Accordingly, it is the RECOMMENDATION of the Magistrate Judge that this case be dismissed with prejudice prior to service of process pursuant to the directives of 28 U.S.C. § 1915(e)(2)(B)(i) and (ii).

It is further

ORDERED that on or before February 27, 2015 the parties may file objections to this Recommendation. Any objections filed must specifically identify the findings in the Magistrate Judge's Recommendation to which the party is objecting. Frivolous, conclusive or general objections will not be considered by the District Court. The parties are advised that this Recommendation is not a final order of the court and, therefore, it is not appealable.

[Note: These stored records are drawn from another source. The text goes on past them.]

Calculated properties

super-Cmcm InSb, indium-site niobium (site 1 of 2), 1 out of 12
functional: HSE06
remark: doubtful: a missing or small moment may come from starting with too little spin, or none
density of states within about 0.4 eV of the Fermi level: 0.372 states/eV per atom

SnPS₃, nanosheet
functional: HSE06
theoretical widest gap near the Fermi level: 2.302 eV
theoretical gap between filled and empty levels: 2.302 eV

(100)-oriented BaPdGe₃ surface [I4mm, tetragonal], slab thickness = 4.5 Å
functional: optB88-vdW
work function: 3.82 eV

alpha-quartz GeO₂, germanium-site sodium, 1 out of 9
functional: r²SCAN
theoretical gap between filled and empty levels: 1.538 eV

scheelite-type CaMoO4 [I41/a], Co substituting for Ca, 10% Co
functional: r²SCAN
net spin moment of the cell: 3 μB
largest spin moment on one atom: 2.679 μB

ZnMn₃O₇ [R-3, rhombohedral], neutral oxygen vacancy (next to 3 Mn), supercell size: 44 atoms, reference: pure elements
functional: PBEsol
remark: not the ground state
formation energy: 3.64 eV

LiScAuAl [F-43m, cubic]
functional: SCAN
mean electron effective mass: 0.75 m_e

(11-20)-oriented Rb₂LiIrH₆ surface [P-3m1, trigonal], slab thickness = 11.8 Å
functional: WC
ionization energy: 4.03 eV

1. Sn2S2SeTe (space group P3m1, #156), in the unit cell of Ti2S2SeTe: rVV10 (remark: without LO-TO splitting) highest zone-center phonon frequency 340 cm-1
2. NaHClBr (space group Cm), +1.5% biaxial strain in the (100) plane, other dimensions held: r2SCAN+D3(BJ) (remark: without LO-TO splitting) highest zone-center phonon frequency 1363 cm-1
3. Sn7S2SeTe4 (space group R3m, #160): GGA-PBEsol (remark: without LO-TO splitting) highest zone-center phonon frequency 204 cm-1
4. SnSSe (space group P6_3mc, #186): HSE06+D3(BJ) (remark: without LO-TO splitting) highest zone-center phonon frequency 343 cm-1
5. K3Sc3Se2STe3 (space group Cm, #8), uniaxial [100] strain of +1.6%: r²SCAN (remark: without LO-TO splitting) highest zone-center phonon frequency 270 cm-1
6. NbInO2 (space group R-3m, #166): HSE (remark: without LO-TO splitting) highest zone-center phonon frequency 483 cm-1
7. ordered Hf0.75Ti0.25C (space group Pmmm, #47): GGA-PBEsol (remark: without LO-TO splitting) highest zone-center phonon frequency 710 cm-1
8. rhombohedral Se (space group R-3), at 4 GPa: vdW-DF3-opt2 (remark: without LO-TO splitting) highest zone-center phonon frequency 194 cm-1; vs measured: Se (trigonal, P3121) at ambient pressure: highest zone-centre phonon = 29.5 meV (A1 mode, Raman)
9. ScAu2Si2 (space group I4/mmm, #139): r²SCAN (remark: without LO-TO splitting) highest zone-center phonon frequency 531 cm-1
10. Ni2P (space group Fm-3m): GGA-PBEsol (remark: without LO-TO splitting) highest zone-center phonon frequency 372 cm-1
11. cubic SrTiO3 (space group Pm-3m), +2.25% shear strain between [110] and [001]: GGA-PBEsol (remark: without LO-TO splitting) highest zone-center phonon frequency 543 cm-1; vs measured: unstrained SrTiO3 (cubic perovskite, Pm-3m): highest zone-centre phonon = 546 cm⁻¹ (earlier experimental reports)
12. Mn2FeIn (space group F-43m, #216): r²SCAN (remark: not the ground state; doubtful; without LO-TO splitting) highest zone-center phonon frequency 212 cm-1
13. RbF2 (space group I4/mmm), +2% uniaxial strain along [100]: SevenNet-l3i5 (machine-learned potential) (remark: without LO-TO splitting) highest zone-center phonon frequency 431 cm-1
14. GaAl2PAs2 (space group I-4m2, #119), uniaxial [001] strain of -2%: GGA-PBEsol (remark: without LO-TO splitting) highest zone-center phonon frequency 412 cm-1
15. MnFe3 (space group P63/mmc): HSE (remark: without LO-TO splitting) highest zone-center phonon frequency 276 cm-1
16. GaAl3N4 (space group Cm): r²SCAN (remark: without LO-TO splitting) highest zone-center phonon frequency 736 cm-1
17. LaAgMo2O8 (space group I-4), at 10 GPa: GGA-PBEsol (remark: without LO-TO splitting) highest zone-center phonon frequency 882 cm-1
18. ScNi2In (space group Fm-3m): r²SCAN (remark: without LO-TO splitting) highest zone-center phonon frequency 248 cm-1
19. Cd2HgZnTe4 (space group R3m, #160): PET-MAD-S 1.6 (machine-learned potential) (remark: without LO-TO splitting) highest zone-center phonon frequency 182 cm-1
20. Au2HgSnSeTe3 (space group Cm): GGA-PBEsol (remark: without LO-TO splitting) highest zone-center phonon frequency 187 cm-1
21. B20 NiSi (space group P213), +2.4% uniaxial strain along [001], other dimensions held: GGA-PBEsol (remark: without LO-TO splitting) highest zone-center phonon frequency 369 cm-1; vs measured: NiSi (Pnma): highest zone-centre phonon = 398 cm⁻¹ (film, Raman scattering at room temperature)
22. TiNbO4 (space group I-4m2, #119): r²SCAN (remark: without LO-TO splitting) highest zone-center phonon frequency 623 cm-1
23. GeC (space group R3m, #160): r²SCAN (remark: without LO-TO splitting) highest zone-center phonon frequency 790 cm-1
24. TiGeSi2O8 (space group Immm, #71): r2SCAN+D3(BJ) (remark: without LO-TO splitting) highest zone-center phonon frequency 918 cm-1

Failure to file written objections to the proposed findings and advisements in the Magistrate Judge's Recommendation shall bar the party from a de novo determination by the District Court of issues covered in the Recommendation and shall bar the party from attacking on appeal factual findings in the Recommendation accepted or adopted by the District Court except upon grounds of plain error or manifest injustice. Nettles v. Wainwright, 677 F.2d 404 (5th Cir. 1982). See Stein v. Reynolds Securities, Inc., 667 F.2d 33 (11th Cir. 1982). See also Bonner v. City of Prichard, 661 F.2d 1206 (11th Cir. 1981, en banc ), adopting as binding precedent all of the decisions of the former Fifth Circuit handed down prior to the close of business on September 30, 1981.